- _Activity_
Keep only the lines of the data below that contain "from", and copy them.

- _Information_

Simulation summary

Task: estimate the SevenNet-l3i5 (machine-learned potential) result for a neutral selenium monovacancy (5-fold site) in CsScSe5U (Cmcm) (32-atom cell, chemical potentials of the pure elements).
Answer: formation enthalpy 0.23 eV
HSE06 with spin-orbit coupling run on CdGa4Sb4S (R3m) finished: overall uniaxial spin fraction at the conduction band minimum in HSE06 = 50 %, HSE06 lowest direct band gap minus fundamental band gap, both including spin–orbit coupling = 0.00 eV, HSE06 VBM valley splitting = 0.000 meV, Rashba contribution to the spin texture at the conduction band edge (HSE06) = 100 %, Rashba character of the spin texture around the valence band maximum in HSE06 = 0.00 %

DFT results

compound, space group, theory, remark, result
FeRu₃Al₄, I4/mmm, r2SCAN, -, plasma frequency 4.77 eV; rms Fermi velocity 6.39 ×10⁵ m/s; resistivity times mean free path 14.2 ×10⁻¹⁶ Ω m²; lowest plasma frequency 4.73 eV; highest plasma frequency 4.86 eV; resistivity times mean free path along best axis 13.8 ×10⁻¹⁶ Ω m²
yttrium scandium gallium garnet (Y₃Sc₂Ga₃O₁₂), -, HSE06, -, computed band gap 5.51 eV
CaAu₃Ga, Pa-3, r2SCAN, -, interband ε2 (0.5 eV) 71; interband ε2 (0.75 eV) 53; interband ε2 (1 eV) 55; interband ε2 (1.25 eV) 53; interband ε2 (1.5 eV) 39; interband ε2 (2 eV) 22
CuAgAu2, Pmm2, r2SCAN, -, mean interband ε2 from 800 to 2500 nm 25
α2-Au₃Zn, -, r2SCAN, -, elastic constant (C44) 28.7 GPa; elastic constant (C55) 43.3 GPa; elastic constant (C66) 44.1 GPa
Ti5In2Si2, Cmce, r2SCAN, -, interband ε2 (3 eV) 12; interband ε2 (5 eV) 11
Ti₈CO₃, C2/m, r2SCAN, "metallic, and in good metals electrons carry most of the heat", bulk over shear modulus 1.59; longitudinal sound speed 8.36 km/s; transverse sound speed 4.88 km/s; mean sound speed 5.42 km/s; Debye temperature 698 K; minimum lattice thermal conductivity 1.9 W/(m K)
Sm3FeO6, Cmc21, r2SCAN+U, -, mean Bader basin volume (Sm) 15.4 Å³; mean Bader basin volume (Fe) 10.2 Å³; mean Bader basin volume (O) 14.5 Å³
Computed values

r²SCAN with independent particles and G0W0's gap, at 589 nm run on alpha-PbO2-type SnO2 (Pbcn) finished: optical birefringence at λ = 589 nm (provided ħω is below the direct bandgap) = 0.034, sub-direct-gap refractive index n(589 nm) = 1.96
r²SCAN with independent particles and HSE06's gap, at 589 nm run on LaMgZnNbN4 (P1) finished: optical birefringence at λ = 589 nm (provided ħω is below the direct bandgap) = 0.035, sub-direct-gap refractive index n(589 nm) = 2.64
r²SCAN with independent particles and HSE06's gap, at 589 nm run on LaAcTc2O10 (P-4m2) finished: optical birefringence at λ = 589 nm (provided ħω is below the direct bandgap) = 0.190, sub-direct-gap refractive index n(589 nm) = 2.22
r²SCAN with independent particles and HSE06's gap, at 589 nm run on Sr2LaNbN4 (P-421c) finished: optical birefringence at λ = 589 nm (provided ħω is below the direct bandgap) = 0.269, sub-direct-gap refractive index n(589 nm) = 2.73
r²SCAN with independent particles and HSE06's gap, at 589 nm run on Tl4ZnNb2O8 (C2/m) finished: optical birefringence at λ = 589 nm (provided ħω is below the direct bandgap) = 0.027, sub-direct-gap refractive index n(589 nm) = 2.21
r²SCAN with independent particles and HSE06's gap, at 589 nm run on Pb3LaTiNb3O14 (P1) finished: optical birefringence at λ = 589 nm (provided ħω is below the direct bandgap) = 0.132, sub-direct-gap refractive index n(589 nm) = 2.51
r²SCAN+rVV10 with independent particles and HSE06's gap, at 589 nm run on InAlTe2I2 (Pc) finished: optical birefringence at λ = 589 nm (provided ħω is below the direct bandgap) = 0.071, sub-direct-gap refractive index n(589 nm) = 2.69
r²SCAN with independent particles and HSE06's gap, at 589 nm run on β-MgMoO4 finished: optical birefringence at λ = 589 nm (provided ħω is below the direct bandgap) = 0.037, sub-direct-gap refractive index n(589 nm) = 1.98
r²SCAN+rVV10 with independent particles and HSE06's gap, at 589 nm run on InAlTe2ICl (P3m1) finished: optical birefringence at λ = 589 nm (provided ħω is below the direct bandgap) = 0.161, sub-direct-gap refractive index n(589 nm) = 2.54
r²SCAN with independent particles and HSE06's gap, at 589 nm run on Cu12Si5O16 (I23) finished: optical birefringence at λ = 589 nm (provided ħω is below the direct bandgap) = 0.000, sub-direct-gap refractive index n(589 nm) = 1.77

Calculated properties

crystal & space group & method & formation enthalpy [eV atom⁻¹] \\
\hline
Na$_3$LuCl$_6$ & R3, no. 146 & hybrid DFT (HSE06) & -2.16 \\
Mg$_6$GeO$_8$ & Fm-3m, no. 225 & MACE-MPA-0 (machine-learned potential) & -2.65 \\
RbKCuP & P2$_1$/m, no. 11 & DFT-PBEsol & -0.30 \\
NbRuN & P4/nmm, no. 129 & MACE-MPA-0 (machine-learned potential) & -0.55 \\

{"compound": "the reaction Si(CH3)3(OH)* → Si(CH3)2(OH)* + CH3* on Ru(0001)", "method": "harmonic transition-state theory on RPBE//rev-vdW-DF2", "200 °C forward rate constant, log10(k/s⁻¹)": -1.5, "300 °C forward rate constant, log10(k/s⁻¹)": 0.7, "400 °C forward rate constant, log10(k/s⁻¹)": 2.3, "log₁₀(k_−1/s⁻¹), reverse step, per site with θ = 1 for each reacting adsorbate, T = 300 °C": 0.1, "log10 of the reactive sticking coefficient at 300 °C": -16.9}
{"compound": "reaction Rh(EtCp)(chd)* + O* → Rh(chd)* + cyclo[C(CH2CH3)(O)CHCHCHCH]* on Rh(111)", "system": "chd: 1,3-cyclohexadiene", "method": "harmonic transition-state theory on rev-vdW-DF2", "remark": "this method missed its lab check on barriers; the path may rise further; a lower path, on which other bonds change too, may exist; only an estimate, as no saddle converged", "200 °C forward rate constant per site at unit coverages, log10(k/s⁻¹)": 4.1, "300 °C forward rate constant per site at unit coverages, log10(k/s⁻¹)": 5.5, "400 °C forward rate constant per site at unit coverages, log10(k/s⁻¹)": 6.5, "log₁₀(k_−1/s⁻¹), reverse step, per site with θ = 1 for each reacting adsorbate, T = 300 °C": -3.0}
{"compound": "splitting of surface-bound N2H4 into surface-bound NH2NH and H on the molybdenum (110) surface already carrying 1.7 cyclopentadienyl ligands per square nanometer", "system": "1.75 nm² surface supercell", "method": "harmonic transition-state theory on r2SCAN+rVV10//rev-vdW-DF2", "remark": "the same calculation in rev-vdW-DF2 missed its lab check on clean surfaces' barriers", "200 °C forward rate constant, log10(k/s⁻¹)": 9.6, "300 °C forward rate constant, log10(k/s⁻¹)": 10.2, "400 °C forward rate constant, log10(k/s⁻¹)": 10.6, "log₁₀(k_−1/s⁻¹), reverse step, per site with θ = 1 for each reacting adsorbate, T = 300 °C": -2.9}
{"compound": "reaction [Hf(OH)₄(H₂O)₂] + H₂NSO₃⁻ + H⁺ ⇌ [Hf(H₂NSO₃)(OH)₃(H₂O)₂] + H₂O in aqueous solution", "system": "ligand, in any protonation state: sulfamate", "method": "ωB97M-V/SMD//B3LYP-D4 with 12 explicit outer waters", "remark": "not checked against measurements, and ωB97M-V/SMD's mean absolute error on binding constants is 1.8 log units", "log K_eq at 25 °C": 4.3, "standard-state reaction Gibbs free energy (25 °C) [kJ/mol]": -24.8}
{"compound": "reaction [Ge(OH)₄] + H₂O₂ ⇌ [Ge(HO₂)(OH)₃(H₂O)] in aqueous solution", "system": "ligand, in any protonation state: peroxide", "method": "ωB97M-V/C-PCM//B3LYP-D4 with no outer waters", "remark": "not checked against measurements, and ωB97M-V/SMD's mean absolute error on binding constants is 8.1 log units", "log K_eq at 25 °C": -5.9}
{"compound": "equilibrium in water between reactants [SiO(OH)₃]⁻ + C₄H₆O₆ and products [Si(C₄H₄O₆)(OH)₃]⁻ + H₂O", "system": "ligand, in any protonation state: L-tartrate", "method": "r2SCAN-D4/SMD//B3LYP-D4 with 12 explicit outer waters", "remark": "not checked against measurements, and ωB97M-V/SMD's mean absolute error on binding constants is 1.8 log units", "log K_eq at 25 °C": 3.1}
{"compound": "equilibrium in water between reactants [TeOF₃(OH)₂]⁻ + HF and products [TeOF₄(OH)]⁻ + H₂O", "method": "PBE0-D3(BJ)/SMD//B3LYP-D4 with no outer waters", "remark": "not checked against measurements, and ωB97M-V/SMD's mean absolute error on binding constants is 8.1 log units", "log K_eq at 25 °C": 3.0}
{"compound": "aqueous-phase substitution reaction [VO₂(H₂O)₄]⁺ + H₃PO₄ → [VO₂(H₃PO₄)(H₂O)₃]⁺ + H₂O", "system": "ligand, in any protonation state: phosphate", "method": "PBE0-D3(BJ)/SMD//B3LYP-D4 with no outer waters", "remark": "not checked against measurements, and ωB97M-V/SMD's mean absolute error on binding constants is 8.1 log units", "log K_eq at 25 °C": 1.7}
{"compound": "the aqueous equilibrium [MoO3(H3SiO4)]⁻ + H4SiO4 ⇌ [MoO2(H3SiO4)2(OH)]⁻", "system": "ligand, in any protonation state: silicate", "method": "ωB97M-V/C-PCM//B3LYP-D4 with no outer waters", "remark": "not checked against measurements, and ωB97M-V/SMD's mean absolute error on binding constants is 8.1 log units", "log K_eq at 25 °C": -4.2}
{"compound": "ligand-exchange equilibrium [MoO₂F₂(H₂O)₂] + HF ⇌ [MoOF₃(OH)(H₂O)] + H₂O in water", "method": "LC-ωPBE-D3(BJ)/SMD//B3LYP-D4 with no outer waters", "remark": "not checked against measurements, and ωB97M-V/SMD's mean absolute error on binding constants is 8.1 log units", "log K_eq at 25 °C": -2.4}
{"compound": "the aqueous equilibrium [Hf(OH)6]²⁻ + Cl⁻ + H⁺ ⇌ [HfCl(OH)5]²⁻ + H2O", "method": "ωB97M-V/SMD//B3LYP-D4 with 12 explicit outer waters", "remark": "not checked against measurements, and ωB97M-V/SMD's mean absolute error on binding constants is 1.8 log units; a structure keeps a stray imaginary mode", "log K_eq at 25 °C": 5.5, "standard-state reaction Gibbs free energy (25 °C) [kJ/mol]": -31.6}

1. ZrN [Fm-3m, No. 225], [100] tensile deformation with full transverse and shear relaxation: DFT (r2SCAN) (remark: past the first instability in r2SCAN) distance between the Zr-N neighbours that the load stretches most (at 10% tensile strain) 2.522 Å, distance between the Zr-N neighbours that the load stretches most (at 12.5% tensile strain) 2.580 Å, distance between the Zr-N neighbours that the load stretches most (at 15% tensile strain) 2.637 Å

DFT results

r²SCAN run on Y₂HfZrO₇ in Cm finished: conduction-band effective mass = 0.81 m_0
GGA-PBEsol run on Sc4AlN5 in R-3m finished: lattice parameter along the a axis = 3.113 Å, unit-cell edge length c = 37.96 Å, calculated density = 4.329 g cm⁻³, ⟨dNN⟩ = 2.188 Å, shortest N–X distance (X in the first shell) = 2.119 Å, largest N–ligand distance in the first coordination shell = 2.220 Å
PBE+U run on Gd₃Pt₂Ga₅Ge₄ in Immm finished: maximum local spin moment = 6.930 Bohr magnetons
GGA-PBEsol run on Ni₃Ag₃Sn₂ in Pm (remark: doubtful: it includes the strain energy of another functional's geometry) finished: formation enthalpy = 0.01 eV/atom
GGA-PBEsol run on ScGeSe2I in I-4m2 finished: lattice parameter along the a axis = 4.214 Å, unit-cell edge length c = 16.53 Å, calculated density = 4.552 g cm⁻³, ⟨dNN⟩ = 2.665 Å, shortest Se–X distance (X in the first shell) = 2.550 Å, largest Se–ligand distance in the first coordination shell = 2.696 Å
BLYP run on SiC in Pm finished: electronic density of states near the Fermi level (within about 0.2 eV) = 0.230 states/eV per atom
r²SCAN run on NaTiO₂ in R3m finished: calculated density = 4.037 g cm⁻³, ⟨dNN⟩ = 2.128 Å, lattice parameter along the a axis = 2.953 Å, unit-cell edge length c = 16.80 Å, mean Na-site bond distance (CN = 6) = 2.367 Å
PBEsol+D3 run on InSbSe₃ in R3m, biaxial ε∥ = +0.75%, (0001) plane finished: calculated min. direct gap = 0.613 eV; vs measured: unstrained InSbSe3 (Pnma): band gap = 0.92 eV (optical measurement)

First-principles data

Crystal  Space group  Functional  Remark  Highest-frequency Γ mode without LO–TO splitting [cm⁻¹]
rhombohedral Hf2Al2C  R-3m, No. 166  r²SCAN  without LO-TO splitting  615
orthorhombic Nb3VPt8  Immm, No. 71  SevenNet-l3i5 (machine-learned potential)  without LO-TO splitting  207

| Formula | System | Functional | Remark | Result |
|---|---|---|---|---|
| reactant complex (RC) for AlCl3 + CH3CH(CH3)OH → Al(CH3CH(CH3)O)Cl2 + HCl (protolysis, gas phase) | singlet spin state | ωB97M-V//ωB97X-D3(BJ) | not checked against measurements | enthalpy relative to the separated reactants at 298 K -143.7 kJ mol⁻¹ |
| gas-phase reaction Al(CH3CH(CH2)CH3)2(N(CH3)2) → Al(CH3CH(CH2)CH3)(N(CH3)2)(CH3) + CH3CHCH2 | - | optB88-vdW//PBE0-D3(BJ) | the same calculation in ωB97M-V missed its lab check on main-group barriers | single-step activation enthalpy at 298 K 154.9 kJ mol⁻¹ |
Compound	Space group	Method	Elongation of the Wulff polyhedron	ECS flatness	Area fraction of the dominant facet family in the Wulff shape [%]	Mean specific surface energy of the Wulff polyhedron [J/m^2]	Formation energy of a 5 nm nanoparticle [eV/atom]	Wadell sphericity of the Wulff polyhedron
Nd5AlTe4	I4/m	r2SCAN+rVV10	1.02	1	49	0.67	-1.271	0.84
Sc3SiN2	P6_3/mmc	r2SCAN meta-GGA	1.64	1	56	1.64	-1.458	0.91
FeCo5	Cmmm	r2SCAN meta-GGA	1.08	1	36	2.61	0.210	0.96
Mg2Ir5BeB2	P4/mbm	r2SCAN meta-GGA	1.06	1	28	2.262	-0.339	0.95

## ordered PbS0.25Se0.75 (space group Imma)
PET-OMAD-S (machine-learned potential) results
volume per atom: 27.8 Å^3/atom

## Ti-Co-Ni compound TiCo2Ni (space group P4/mmm)
optB88-vdW results
volume per atom: 11.6 Å^3/atom

## B1 strontium selenide
r2SCAN results
volume per atom: 31.0 Å^3/atom
observed: volume = 30.23 Å³/atom (diffraction)

## α-cristobalite silica
PBE results
volume per atom: 13.5 Å^3/atom
observed: volume = 14.35 Å³/atom (diffraction)

## ordered GaSe0.625S0.375 (space group Cm)
SevenNet-l3i5+D3(BJ) (machine-learned potential) results
volume per atom: 23.4 Å^3/atom

## MgSnO3 (space group R32), +2.4% uniaxial strain along [11-20]
LDA results
volume per atom: 11.1 Å^3/atom

## ordered Ge0.4Si0.6 (space group R-3m)
GFN1-xTB (tight binding) results
volume per atom: 22.8 Å^3/atom

## BAl7P8 (space group R3m)
PBE+D3 results
volume per atom: 19.7 Å^3/atom

## TeSe (space group C2), ordering with C2 symmetry, 100% of pairs unlike
PET-MAD-S 1.6 (machine-learned potential) results
volume per atom: 32.6 Å^3/atom

## tetragonal hafnium oxide, (001)-plane biaxial strain: -0.5%
SCAN results
volume per atom: 10.8 Å^3/atom
observed: unstrained HfO2 (P21/c): volume = 11.53 Å³/atom (diffraction)

## MgCaO2 (magnesium calcium oxide) (space group R-3m), (11-20)-plane biaxial strain: -1%
CHGNet 0.3.0 (machine-learned potential) results
volume per atom: 11.7 Å^3/atom

## BaSrTi2O6 (space group P4mm), -1.6% uniaxial strain along [110]
PET-MAD-S 1.6+D3(BJ) (machine-learned potential) results
volume per atom: 12.2 Å^3/atom

## 1T-niobium diselenide
GFN1-xTB (tight binding) results
volume per atom: 17.3 Å^3/atom
observed: NbSe2 (P-6m2): volume = 22.24 Å³/atom (diffraction)

## tetrataenite (NiFe)
RPBE results
volume per atom: 11.7 Å^3/atom
observed: volume = 11.49 Å³/atom (diffraction)

## MgCNi3 (space group Pm-3m), (001)-plane biaxial strain: -0.8%
PBEsol results
volume per atom: 10.6 Å^3/atom

## Al2PBi (space group R-3m)
PBEsol results
volume per atom: 20.5 Å^3/atom

## TiVGe4 (titanium vanadium germanide) (space group F222), uniaxial strain ε = +3% along [010]
PET-OMat-S (machine-learned potential) results
volume per atom: 15.8 Å^3/atom

## Sr2InNbO6 (strontium indium niobium oxide) (space group P4/mmm)
PBEsol results
volume per atom: 13.6 Å^3/atom
observed: Sr2InNbO6 (P21/c): volume = 13.36 Å³/atom (diffraction)

## Ru (ruthenium) (space group Fm-3m)
TPSS results
volume per atom: 13.6 Å^3/atom
observed: Ru (P63/mmc): volume = 13.55 Å³/atom (diffraction)

## KF (potassium fluoride) (space group Fm-3m)
PBEsol results
volume per atom: 18.7 Å^3/atom
observed: volume = 19.11 Å³/atom (diffraction)

## ordered W0.625Mo0.375 (space group P2), pressure: 12 GPa
EAM (force field) results
volume per atom: 15.2 Å^3/atom

## Ga5N2As3 (space group Imm2), pressure: 6 GPa
LDA results
volume per atom: 16.2 Å^3/atom

## Mg3Zr2O7 (magnesium zirconium oxide) (space group Cmc2_1)
MACE-MPA-0 (machine-learned potential) results
volume per atom: 11.9 Å^3/atom

## Au-Ag-Ga compound Au2AgGa (space group P-6m2)
SevenNet-l3i5 (machine-learned potential) results
remark: doubtful: it relaxed to a cell whose proportions differ from the given one's by over 8%
volume per atom: 18.0 Å^3/atom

- _Answer to this problem_
CuAgAu2, Pmm2, r2SCAN, -, mean interband ε2 from 800 to 2500 nm 25
remark: doubtful: it relaxed to a cell whose proportions differ from the given one's by over 8%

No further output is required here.